Work to be completed: In the material below, the lines from the one containing "Within DFT-HSE06, NiCu2Sn2" through the one containing "Y3O (space group" are to be given again exactly, ends included, and no others.

Supplied material:
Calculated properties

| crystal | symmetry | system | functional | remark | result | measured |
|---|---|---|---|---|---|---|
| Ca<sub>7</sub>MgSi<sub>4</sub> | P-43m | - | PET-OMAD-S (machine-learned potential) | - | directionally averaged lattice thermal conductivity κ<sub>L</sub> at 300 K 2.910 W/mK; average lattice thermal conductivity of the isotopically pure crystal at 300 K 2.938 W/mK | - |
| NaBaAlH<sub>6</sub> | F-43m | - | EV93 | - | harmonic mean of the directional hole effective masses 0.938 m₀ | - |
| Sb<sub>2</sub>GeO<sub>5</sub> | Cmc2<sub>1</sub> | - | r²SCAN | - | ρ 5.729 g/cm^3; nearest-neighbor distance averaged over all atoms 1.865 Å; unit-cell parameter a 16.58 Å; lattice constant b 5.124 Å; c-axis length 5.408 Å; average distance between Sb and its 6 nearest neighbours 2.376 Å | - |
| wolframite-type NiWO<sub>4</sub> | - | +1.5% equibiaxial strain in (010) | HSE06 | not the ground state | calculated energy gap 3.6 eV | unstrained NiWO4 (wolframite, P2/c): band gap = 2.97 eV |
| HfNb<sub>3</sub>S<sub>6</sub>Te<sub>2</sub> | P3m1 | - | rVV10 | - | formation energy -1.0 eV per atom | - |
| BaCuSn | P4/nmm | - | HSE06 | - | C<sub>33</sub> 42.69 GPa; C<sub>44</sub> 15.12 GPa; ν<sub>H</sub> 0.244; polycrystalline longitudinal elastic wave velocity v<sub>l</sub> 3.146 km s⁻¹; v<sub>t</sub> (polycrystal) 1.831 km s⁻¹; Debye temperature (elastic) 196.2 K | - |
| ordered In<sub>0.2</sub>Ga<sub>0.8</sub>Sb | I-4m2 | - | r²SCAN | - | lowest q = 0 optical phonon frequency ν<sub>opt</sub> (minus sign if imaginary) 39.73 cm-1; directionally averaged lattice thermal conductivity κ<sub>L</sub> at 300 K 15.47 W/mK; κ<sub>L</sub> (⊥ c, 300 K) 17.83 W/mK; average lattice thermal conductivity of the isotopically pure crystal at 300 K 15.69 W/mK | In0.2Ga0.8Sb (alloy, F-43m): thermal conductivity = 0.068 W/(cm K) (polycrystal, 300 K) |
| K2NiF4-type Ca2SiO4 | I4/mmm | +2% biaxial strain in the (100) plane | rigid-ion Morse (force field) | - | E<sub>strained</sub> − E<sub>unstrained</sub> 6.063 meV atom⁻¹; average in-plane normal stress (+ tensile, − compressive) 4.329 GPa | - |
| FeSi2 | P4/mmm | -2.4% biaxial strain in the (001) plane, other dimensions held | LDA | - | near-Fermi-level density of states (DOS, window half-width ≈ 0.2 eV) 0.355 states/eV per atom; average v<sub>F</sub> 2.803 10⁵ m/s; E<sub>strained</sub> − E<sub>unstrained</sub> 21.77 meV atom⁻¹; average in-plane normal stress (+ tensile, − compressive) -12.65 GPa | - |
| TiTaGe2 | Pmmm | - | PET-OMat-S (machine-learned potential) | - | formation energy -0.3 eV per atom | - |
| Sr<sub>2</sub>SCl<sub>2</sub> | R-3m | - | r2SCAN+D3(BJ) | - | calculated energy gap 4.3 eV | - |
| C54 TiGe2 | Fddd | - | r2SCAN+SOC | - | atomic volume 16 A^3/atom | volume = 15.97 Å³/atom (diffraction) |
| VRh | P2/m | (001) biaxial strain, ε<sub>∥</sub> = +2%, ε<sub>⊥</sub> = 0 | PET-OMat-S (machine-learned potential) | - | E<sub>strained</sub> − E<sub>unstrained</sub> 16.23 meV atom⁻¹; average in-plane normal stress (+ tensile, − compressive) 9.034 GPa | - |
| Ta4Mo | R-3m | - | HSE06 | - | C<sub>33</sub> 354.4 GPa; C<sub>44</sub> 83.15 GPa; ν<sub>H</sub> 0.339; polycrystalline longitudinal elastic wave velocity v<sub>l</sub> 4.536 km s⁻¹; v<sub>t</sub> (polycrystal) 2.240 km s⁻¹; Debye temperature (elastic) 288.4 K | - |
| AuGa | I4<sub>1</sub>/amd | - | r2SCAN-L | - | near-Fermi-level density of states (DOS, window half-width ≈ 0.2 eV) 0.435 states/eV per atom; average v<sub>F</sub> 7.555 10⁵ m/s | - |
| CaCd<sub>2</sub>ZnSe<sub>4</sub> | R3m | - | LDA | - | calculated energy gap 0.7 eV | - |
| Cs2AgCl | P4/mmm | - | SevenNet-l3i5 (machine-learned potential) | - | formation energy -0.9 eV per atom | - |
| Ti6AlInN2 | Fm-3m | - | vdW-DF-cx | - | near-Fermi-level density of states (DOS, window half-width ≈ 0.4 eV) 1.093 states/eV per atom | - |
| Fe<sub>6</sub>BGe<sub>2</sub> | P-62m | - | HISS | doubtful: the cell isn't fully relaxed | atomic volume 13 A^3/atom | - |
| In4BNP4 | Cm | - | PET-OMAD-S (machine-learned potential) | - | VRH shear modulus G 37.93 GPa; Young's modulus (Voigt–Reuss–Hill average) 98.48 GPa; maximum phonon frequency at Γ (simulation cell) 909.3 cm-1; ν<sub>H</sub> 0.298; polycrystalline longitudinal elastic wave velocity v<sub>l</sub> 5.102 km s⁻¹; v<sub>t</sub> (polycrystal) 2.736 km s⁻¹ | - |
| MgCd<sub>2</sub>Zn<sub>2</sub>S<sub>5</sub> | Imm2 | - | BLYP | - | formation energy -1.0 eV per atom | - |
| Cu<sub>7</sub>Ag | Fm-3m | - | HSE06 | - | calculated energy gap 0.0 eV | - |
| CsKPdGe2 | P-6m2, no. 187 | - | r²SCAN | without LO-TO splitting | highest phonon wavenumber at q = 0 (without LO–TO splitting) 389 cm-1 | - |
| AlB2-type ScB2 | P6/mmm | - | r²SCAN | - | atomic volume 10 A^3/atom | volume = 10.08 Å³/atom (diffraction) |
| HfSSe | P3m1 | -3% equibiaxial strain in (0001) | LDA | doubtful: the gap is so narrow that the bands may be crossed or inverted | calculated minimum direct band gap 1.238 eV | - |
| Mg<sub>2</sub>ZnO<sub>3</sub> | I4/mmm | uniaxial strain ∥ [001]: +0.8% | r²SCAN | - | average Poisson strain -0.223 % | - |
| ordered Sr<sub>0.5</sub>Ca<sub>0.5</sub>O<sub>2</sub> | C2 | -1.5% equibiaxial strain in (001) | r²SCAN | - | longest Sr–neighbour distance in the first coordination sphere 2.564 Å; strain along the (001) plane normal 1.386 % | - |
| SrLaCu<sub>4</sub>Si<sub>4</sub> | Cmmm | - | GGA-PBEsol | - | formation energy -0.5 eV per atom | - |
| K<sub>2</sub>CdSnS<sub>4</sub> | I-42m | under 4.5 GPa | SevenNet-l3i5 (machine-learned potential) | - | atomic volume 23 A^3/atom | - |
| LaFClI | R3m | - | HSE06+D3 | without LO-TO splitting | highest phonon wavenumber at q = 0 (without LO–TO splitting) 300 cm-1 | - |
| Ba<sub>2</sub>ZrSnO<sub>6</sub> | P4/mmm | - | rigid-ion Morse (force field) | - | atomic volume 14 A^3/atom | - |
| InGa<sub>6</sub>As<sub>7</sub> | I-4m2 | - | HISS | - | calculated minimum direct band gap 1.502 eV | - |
---
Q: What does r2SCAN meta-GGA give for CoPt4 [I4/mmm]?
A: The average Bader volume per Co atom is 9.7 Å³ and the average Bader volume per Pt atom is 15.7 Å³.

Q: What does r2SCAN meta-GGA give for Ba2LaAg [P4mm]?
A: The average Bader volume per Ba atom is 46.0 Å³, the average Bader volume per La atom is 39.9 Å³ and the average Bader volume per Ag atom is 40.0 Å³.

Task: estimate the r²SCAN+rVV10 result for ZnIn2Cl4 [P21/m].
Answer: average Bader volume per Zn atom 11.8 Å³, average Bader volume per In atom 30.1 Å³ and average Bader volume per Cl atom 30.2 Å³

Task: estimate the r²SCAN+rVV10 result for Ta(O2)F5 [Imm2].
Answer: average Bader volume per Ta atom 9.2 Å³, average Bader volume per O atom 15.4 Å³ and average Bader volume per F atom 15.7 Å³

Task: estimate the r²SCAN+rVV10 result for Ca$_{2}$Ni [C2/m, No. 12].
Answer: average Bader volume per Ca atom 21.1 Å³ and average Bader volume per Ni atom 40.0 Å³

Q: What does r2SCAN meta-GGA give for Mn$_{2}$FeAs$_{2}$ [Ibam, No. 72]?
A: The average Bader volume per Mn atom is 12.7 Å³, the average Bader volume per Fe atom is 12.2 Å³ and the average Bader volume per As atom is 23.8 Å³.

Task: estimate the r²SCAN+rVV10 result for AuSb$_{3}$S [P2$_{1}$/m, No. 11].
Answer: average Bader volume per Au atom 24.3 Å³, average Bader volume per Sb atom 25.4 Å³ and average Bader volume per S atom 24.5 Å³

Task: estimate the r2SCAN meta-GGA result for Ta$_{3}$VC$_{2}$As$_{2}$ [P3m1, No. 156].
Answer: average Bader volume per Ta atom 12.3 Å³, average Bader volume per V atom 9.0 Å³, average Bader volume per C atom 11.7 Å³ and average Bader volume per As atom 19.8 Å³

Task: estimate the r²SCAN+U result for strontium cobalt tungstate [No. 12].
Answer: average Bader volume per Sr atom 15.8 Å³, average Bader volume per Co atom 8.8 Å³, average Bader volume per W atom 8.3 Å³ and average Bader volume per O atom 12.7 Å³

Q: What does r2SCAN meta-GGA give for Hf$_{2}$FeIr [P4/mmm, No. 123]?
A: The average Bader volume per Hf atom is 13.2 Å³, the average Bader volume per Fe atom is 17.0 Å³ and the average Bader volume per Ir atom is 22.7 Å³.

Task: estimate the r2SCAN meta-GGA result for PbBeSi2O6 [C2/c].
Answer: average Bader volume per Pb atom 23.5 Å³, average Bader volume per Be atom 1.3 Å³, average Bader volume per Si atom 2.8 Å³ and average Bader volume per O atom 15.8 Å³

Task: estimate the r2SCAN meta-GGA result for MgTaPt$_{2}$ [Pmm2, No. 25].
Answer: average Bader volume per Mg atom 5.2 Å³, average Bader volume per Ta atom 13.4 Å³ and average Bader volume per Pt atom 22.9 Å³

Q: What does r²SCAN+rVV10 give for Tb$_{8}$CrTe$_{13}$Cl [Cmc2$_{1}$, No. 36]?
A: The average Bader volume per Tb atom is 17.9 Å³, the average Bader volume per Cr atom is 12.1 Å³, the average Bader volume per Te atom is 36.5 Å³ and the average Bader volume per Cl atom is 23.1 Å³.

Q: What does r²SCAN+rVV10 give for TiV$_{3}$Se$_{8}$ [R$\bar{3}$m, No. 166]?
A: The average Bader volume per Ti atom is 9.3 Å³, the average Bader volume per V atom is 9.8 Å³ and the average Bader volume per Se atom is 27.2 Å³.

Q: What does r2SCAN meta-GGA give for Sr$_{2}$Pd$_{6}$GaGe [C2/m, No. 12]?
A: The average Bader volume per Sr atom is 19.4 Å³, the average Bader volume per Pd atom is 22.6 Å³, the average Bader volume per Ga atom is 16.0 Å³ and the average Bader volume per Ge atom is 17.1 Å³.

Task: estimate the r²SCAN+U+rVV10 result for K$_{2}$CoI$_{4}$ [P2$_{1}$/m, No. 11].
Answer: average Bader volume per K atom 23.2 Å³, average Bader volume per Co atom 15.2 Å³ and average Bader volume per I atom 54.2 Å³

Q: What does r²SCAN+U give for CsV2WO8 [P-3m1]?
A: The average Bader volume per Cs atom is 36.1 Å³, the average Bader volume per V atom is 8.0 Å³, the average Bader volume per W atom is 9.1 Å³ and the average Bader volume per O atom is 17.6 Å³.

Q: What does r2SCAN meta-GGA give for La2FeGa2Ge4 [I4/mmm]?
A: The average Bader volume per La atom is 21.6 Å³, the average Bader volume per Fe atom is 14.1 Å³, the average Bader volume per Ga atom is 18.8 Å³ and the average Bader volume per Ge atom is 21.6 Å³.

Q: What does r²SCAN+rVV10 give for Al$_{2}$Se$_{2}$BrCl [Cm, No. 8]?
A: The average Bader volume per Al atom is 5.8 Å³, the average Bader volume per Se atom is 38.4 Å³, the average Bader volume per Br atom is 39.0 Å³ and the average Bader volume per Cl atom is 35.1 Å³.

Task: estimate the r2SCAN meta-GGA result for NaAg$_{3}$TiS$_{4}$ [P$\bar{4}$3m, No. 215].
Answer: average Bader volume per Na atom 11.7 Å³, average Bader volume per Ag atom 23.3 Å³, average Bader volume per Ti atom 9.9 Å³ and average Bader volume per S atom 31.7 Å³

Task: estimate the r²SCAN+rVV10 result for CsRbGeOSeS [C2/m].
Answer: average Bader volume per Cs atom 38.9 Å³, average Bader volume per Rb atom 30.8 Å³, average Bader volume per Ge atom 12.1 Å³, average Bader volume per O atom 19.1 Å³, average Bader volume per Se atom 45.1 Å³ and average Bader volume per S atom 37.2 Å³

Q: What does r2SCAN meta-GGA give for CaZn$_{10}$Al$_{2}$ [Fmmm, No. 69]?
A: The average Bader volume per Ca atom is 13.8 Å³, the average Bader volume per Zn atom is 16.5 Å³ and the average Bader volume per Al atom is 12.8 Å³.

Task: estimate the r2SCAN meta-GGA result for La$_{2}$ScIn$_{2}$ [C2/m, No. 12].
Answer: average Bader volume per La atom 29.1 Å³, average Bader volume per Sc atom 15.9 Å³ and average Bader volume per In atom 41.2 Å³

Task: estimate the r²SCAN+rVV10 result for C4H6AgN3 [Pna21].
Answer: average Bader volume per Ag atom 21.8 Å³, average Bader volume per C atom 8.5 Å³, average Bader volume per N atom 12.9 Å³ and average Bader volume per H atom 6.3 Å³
---
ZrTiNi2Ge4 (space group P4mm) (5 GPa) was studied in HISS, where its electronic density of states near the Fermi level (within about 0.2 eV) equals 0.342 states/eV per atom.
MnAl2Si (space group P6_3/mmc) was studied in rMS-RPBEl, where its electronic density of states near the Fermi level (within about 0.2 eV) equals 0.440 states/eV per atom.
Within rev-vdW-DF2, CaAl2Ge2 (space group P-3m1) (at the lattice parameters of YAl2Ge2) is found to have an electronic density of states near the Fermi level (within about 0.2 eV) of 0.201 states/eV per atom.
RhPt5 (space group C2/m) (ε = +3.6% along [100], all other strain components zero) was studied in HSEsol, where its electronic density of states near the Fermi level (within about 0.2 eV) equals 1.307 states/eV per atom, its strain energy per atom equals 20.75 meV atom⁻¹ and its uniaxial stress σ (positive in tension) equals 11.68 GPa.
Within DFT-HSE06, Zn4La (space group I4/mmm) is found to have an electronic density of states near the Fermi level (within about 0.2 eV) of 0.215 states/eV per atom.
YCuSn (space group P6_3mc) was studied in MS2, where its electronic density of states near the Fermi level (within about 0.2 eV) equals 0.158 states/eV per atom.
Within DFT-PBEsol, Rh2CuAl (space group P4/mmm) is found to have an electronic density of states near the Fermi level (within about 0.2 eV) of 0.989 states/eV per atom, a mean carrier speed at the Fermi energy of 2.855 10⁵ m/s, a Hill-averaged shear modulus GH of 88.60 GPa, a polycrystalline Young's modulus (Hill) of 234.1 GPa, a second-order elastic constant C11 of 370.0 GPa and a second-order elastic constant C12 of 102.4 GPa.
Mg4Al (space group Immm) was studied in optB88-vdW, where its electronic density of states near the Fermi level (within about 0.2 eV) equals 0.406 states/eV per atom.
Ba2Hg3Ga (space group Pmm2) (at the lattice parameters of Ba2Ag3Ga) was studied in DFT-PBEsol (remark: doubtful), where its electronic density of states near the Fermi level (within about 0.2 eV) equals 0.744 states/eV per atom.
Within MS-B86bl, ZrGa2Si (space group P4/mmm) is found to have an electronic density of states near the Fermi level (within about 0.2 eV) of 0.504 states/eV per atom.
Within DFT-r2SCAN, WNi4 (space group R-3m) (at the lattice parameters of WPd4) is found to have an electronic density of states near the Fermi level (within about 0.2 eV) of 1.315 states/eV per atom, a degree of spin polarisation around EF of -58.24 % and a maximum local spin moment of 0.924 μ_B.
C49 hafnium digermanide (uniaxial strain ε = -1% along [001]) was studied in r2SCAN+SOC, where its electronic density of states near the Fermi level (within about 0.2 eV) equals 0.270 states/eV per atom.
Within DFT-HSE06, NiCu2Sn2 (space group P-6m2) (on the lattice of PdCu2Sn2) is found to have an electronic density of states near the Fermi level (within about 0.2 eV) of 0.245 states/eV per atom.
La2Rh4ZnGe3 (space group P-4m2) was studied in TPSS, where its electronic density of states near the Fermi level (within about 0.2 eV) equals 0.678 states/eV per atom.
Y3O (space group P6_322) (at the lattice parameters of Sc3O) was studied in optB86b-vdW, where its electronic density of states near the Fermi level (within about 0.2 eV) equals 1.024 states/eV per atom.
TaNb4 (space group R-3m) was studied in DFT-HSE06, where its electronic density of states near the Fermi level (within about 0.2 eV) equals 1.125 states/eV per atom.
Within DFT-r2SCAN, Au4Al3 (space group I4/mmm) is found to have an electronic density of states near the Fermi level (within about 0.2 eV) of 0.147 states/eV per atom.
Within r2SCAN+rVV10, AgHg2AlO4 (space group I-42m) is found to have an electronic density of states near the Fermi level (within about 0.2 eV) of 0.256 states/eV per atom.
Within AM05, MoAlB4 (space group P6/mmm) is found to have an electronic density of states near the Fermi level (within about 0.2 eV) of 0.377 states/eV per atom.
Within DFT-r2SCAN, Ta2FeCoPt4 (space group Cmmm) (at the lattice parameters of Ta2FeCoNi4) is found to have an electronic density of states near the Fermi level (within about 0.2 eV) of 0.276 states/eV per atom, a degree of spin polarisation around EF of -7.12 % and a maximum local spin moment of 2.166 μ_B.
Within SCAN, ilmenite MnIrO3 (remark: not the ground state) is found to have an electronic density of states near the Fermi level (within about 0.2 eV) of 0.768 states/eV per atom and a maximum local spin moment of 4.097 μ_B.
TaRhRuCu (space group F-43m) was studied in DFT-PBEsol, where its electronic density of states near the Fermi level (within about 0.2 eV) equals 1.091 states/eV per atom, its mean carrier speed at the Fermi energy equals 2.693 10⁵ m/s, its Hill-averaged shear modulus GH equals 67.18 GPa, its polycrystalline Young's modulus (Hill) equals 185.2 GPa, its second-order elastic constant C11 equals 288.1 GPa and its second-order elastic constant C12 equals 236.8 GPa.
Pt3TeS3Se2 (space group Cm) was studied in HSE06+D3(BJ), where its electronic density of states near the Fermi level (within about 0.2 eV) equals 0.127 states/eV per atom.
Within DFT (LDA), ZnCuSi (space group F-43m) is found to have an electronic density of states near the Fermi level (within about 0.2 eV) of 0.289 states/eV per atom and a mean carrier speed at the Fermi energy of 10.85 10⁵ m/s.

Response to the exercise:
Within DFT-HSE06, NiCu2Sn2 (space group P-6m2) (on the lattice of PdCu2Sn2) is found to have an electronic density of states near the Fermi level (within about 0.2 eV) of 0.245 states/eV per atom.
La2Rh4ZnGe3 (space group P-4m2) was studied in TPSS, where its electronic density of states near the Fermi level (within about 0.2 eV) equals 0.678 states/eV per atom.
Y3O (space group P6_322) (at the lattice parameters of Sc3O) was studied in optB86b-vdW, where its electronic density of states near the Fermi level (within about 0.2 eV) equals 1.024 states/eV per atom.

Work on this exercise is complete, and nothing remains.